EXERCISE TEXT:
[Start of Attachment]
Beit She'arim National Park

Chalk slopes are honeycombed with catacombs around this attractively landscaped ancient site. Orthodox Jews pilgrimage here to the early-3rd-century Tomb of Judah ha-Nasi, chief editor and redactor of the Mishnah, the seminal text of rabbinic Judaism, but you don't need to be religious to appreciate the role this vast necropolis has played in the development of modern Judaism. The landscape is soothing, there are pleasant walking paths, and some of the caves have an Indiana Jones–style intrigue. Equipped with a flashlight, a free park brochure, and a map, discover ornately carved sarcophagi that attest to the complex intercultural relations in the Roman world.

A Jewish town flourished here after the eclipse of Jerusalem brought about by Titus's legions in AD 70 and its reconstruction as a pagan town by Hadrian in AD 135. For generations, Jews were denied access to their holy city and its venerated burial ground on the Mount of Olives, so the center of Jewish life and religious authority shifted first to Yavne, in the southern coastal plain, and then northward to the Lower Galilee.

By around AD 200 Beit She'arim had become the unofficial Jewish capital, owing its brief preeminence to the enormous stature of a native son. Rabbi Yehuda (or Judah) "ha-Nasi" (the Patriarch: a title conferred on the nominal leader of the Jewish community) was responsible for the city's inner workings and relations with its Roman masters. Alone among his contemporaries, ha-Nasi combined worldly diplomatic skills with scholarly authority and spiritual leadership.

The rabbi eventually moved east to Zippori because of its more salubrious climate, and there gathered the great Jewish sages of his day and compiled the Mishnah, which remains the definitive interpretation of biblical precepts for religious Jews. Nonetheless, ha-Nasi was laid to rest in his hometown of Beit She'arim. If Beit She'arim was a magnet for scholars and petitioners in his lifetime, it became a virtual shrine after his death. With Jerusalem still off-limits, the town became the most prestigious burial site in the Jewish world for almost 150 years.

Two major expeditions in the 1930s and '50s uncovered a series of 20 catacombs. The largest of these is open to the public, with 24 chambers containing more than 200 sarcophagi. A wide range of carved Jewish and Roman symbols and more than 250 funerary inscriptions in Greek, Hebrew, Aramaic, and Palmyrene testify to the great distances people traveled—from Yemen and Mesopotamia, for instance—to be buried here. The sarcophagi were plundered over the centuries by grave robbers seeking the possessions with which the dead were often interred.
[End of Attachment]
EXERCISE REQUIREMENTS: Using the Beit She'arim text, explain why the rabbi eventually moved east to Zippori. Answer in one sentence.

RECORDS PROVIDED:
[Start of Attachment]
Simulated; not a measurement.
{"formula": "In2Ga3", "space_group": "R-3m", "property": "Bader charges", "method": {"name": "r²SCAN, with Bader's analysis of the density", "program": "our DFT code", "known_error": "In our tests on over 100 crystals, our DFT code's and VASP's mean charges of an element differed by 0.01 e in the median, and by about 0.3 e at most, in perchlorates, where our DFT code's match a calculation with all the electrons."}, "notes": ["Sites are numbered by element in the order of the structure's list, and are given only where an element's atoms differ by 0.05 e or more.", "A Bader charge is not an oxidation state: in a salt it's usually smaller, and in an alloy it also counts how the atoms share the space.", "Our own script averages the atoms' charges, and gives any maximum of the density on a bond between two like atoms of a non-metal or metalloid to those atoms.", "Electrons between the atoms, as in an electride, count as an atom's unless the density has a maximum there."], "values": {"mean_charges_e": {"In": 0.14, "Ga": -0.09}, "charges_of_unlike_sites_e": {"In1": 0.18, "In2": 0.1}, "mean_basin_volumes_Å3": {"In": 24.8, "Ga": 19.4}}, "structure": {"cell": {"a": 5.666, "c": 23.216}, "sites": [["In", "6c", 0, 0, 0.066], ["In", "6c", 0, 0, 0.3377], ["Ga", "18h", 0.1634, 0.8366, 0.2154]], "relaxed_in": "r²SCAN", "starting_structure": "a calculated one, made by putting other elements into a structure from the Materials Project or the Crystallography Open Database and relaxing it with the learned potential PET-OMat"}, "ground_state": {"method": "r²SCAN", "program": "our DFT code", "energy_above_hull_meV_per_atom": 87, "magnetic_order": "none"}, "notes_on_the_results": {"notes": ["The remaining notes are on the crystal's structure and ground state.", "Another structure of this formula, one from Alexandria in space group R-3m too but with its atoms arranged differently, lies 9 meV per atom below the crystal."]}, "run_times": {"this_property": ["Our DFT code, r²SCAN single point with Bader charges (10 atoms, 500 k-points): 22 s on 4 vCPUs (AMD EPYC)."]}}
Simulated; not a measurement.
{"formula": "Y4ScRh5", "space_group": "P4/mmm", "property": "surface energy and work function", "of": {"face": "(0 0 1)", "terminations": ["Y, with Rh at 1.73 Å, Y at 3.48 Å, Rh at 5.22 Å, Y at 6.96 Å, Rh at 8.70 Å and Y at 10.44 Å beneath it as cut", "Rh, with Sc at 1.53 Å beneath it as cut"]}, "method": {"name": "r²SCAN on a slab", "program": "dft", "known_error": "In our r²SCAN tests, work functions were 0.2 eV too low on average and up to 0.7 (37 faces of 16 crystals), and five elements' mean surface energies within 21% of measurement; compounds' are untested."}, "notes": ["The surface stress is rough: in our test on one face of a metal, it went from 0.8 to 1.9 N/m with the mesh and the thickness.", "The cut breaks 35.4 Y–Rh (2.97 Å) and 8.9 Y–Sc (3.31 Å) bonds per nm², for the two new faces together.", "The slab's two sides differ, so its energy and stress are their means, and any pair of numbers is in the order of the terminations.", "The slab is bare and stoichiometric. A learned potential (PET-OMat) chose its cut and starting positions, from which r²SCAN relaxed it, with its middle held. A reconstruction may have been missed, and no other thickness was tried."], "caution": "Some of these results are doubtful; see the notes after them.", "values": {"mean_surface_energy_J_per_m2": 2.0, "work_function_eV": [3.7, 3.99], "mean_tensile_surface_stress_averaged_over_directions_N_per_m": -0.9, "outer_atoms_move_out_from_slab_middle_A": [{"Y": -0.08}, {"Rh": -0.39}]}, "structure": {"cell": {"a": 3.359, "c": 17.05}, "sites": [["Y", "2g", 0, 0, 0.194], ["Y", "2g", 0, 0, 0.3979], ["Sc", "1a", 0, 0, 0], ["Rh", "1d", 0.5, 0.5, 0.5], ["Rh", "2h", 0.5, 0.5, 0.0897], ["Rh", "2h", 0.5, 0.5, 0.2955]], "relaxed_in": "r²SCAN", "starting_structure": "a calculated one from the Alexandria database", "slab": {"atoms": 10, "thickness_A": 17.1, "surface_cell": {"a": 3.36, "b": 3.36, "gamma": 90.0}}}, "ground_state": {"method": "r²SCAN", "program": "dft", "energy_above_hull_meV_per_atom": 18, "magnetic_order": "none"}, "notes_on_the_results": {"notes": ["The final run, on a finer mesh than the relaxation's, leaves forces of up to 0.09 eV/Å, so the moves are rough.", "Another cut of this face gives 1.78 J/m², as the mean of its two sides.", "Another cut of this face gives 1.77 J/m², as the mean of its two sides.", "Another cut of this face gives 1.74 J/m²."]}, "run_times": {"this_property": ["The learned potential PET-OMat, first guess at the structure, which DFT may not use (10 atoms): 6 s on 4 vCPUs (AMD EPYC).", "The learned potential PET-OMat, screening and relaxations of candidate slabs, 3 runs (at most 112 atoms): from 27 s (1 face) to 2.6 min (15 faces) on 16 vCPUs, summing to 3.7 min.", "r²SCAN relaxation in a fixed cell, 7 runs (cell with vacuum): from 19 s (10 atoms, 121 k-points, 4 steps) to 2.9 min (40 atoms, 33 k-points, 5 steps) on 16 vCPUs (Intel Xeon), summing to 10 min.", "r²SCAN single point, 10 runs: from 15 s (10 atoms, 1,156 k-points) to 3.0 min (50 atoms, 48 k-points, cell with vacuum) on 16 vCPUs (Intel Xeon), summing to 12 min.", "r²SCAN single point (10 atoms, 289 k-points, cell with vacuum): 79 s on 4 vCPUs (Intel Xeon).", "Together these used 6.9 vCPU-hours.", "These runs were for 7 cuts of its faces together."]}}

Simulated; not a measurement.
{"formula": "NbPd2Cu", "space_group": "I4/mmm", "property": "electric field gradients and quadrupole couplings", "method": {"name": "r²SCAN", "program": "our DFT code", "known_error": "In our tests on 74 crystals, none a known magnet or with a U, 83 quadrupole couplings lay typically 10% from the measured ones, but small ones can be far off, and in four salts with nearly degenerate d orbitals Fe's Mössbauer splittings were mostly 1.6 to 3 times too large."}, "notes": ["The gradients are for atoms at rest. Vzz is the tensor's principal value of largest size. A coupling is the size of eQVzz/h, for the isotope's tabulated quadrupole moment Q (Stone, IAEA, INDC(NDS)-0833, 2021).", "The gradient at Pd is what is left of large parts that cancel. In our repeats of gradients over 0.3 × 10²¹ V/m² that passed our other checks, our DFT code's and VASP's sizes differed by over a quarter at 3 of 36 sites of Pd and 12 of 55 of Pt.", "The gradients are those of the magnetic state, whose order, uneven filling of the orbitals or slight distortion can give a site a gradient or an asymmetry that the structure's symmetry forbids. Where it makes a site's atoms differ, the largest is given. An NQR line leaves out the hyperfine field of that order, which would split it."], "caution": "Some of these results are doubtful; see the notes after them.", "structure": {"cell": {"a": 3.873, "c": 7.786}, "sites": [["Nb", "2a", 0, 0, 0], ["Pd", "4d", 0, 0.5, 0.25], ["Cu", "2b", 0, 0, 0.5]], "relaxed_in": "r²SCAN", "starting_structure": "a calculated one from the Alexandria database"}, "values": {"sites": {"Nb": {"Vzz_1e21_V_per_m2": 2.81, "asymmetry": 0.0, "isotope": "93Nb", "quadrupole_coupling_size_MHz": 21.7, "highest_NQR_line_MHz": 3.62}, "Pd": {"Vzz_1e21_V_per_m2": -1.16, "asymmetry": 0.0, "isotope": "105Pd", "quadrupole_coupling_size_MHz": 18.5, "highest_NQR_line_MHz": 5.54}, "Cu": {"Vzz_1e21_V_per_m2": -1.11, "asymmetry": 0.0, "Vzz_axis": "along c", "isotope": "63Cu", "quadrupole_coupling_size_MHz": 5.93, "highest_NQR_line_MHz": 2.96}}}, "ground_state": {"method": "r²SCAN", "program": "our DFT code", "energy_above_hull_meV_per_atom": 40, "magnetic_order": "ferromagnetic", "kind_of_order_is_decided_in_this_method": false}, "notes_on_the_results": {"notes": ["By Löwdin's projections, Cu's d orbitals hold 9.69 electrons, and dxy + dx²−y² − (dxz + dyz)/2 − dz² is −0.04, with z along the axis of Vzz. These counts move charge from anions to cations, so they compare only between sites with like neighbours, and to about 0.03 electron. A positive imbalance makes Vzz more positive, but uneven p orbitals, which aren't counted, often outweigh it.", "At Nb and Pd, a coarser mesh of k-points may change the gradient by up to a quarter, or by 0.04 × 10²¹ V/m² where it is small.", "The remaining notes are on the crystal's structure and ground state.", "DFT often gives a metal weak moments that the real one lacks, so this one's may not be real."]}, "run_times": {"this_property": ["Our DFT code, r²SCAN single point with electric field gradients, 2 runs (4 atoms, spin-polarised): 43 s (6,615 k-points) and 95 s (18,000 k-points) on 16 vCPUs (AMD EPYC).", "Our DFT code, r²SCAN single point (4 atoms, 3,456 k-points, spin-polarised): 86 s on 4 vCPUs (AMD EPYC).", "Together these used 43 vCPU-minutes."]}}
[End of Attachment]
RESPONSE FOR THIS EXERCISE: The rabbi moved east to Zippori because its climate was more salubrious.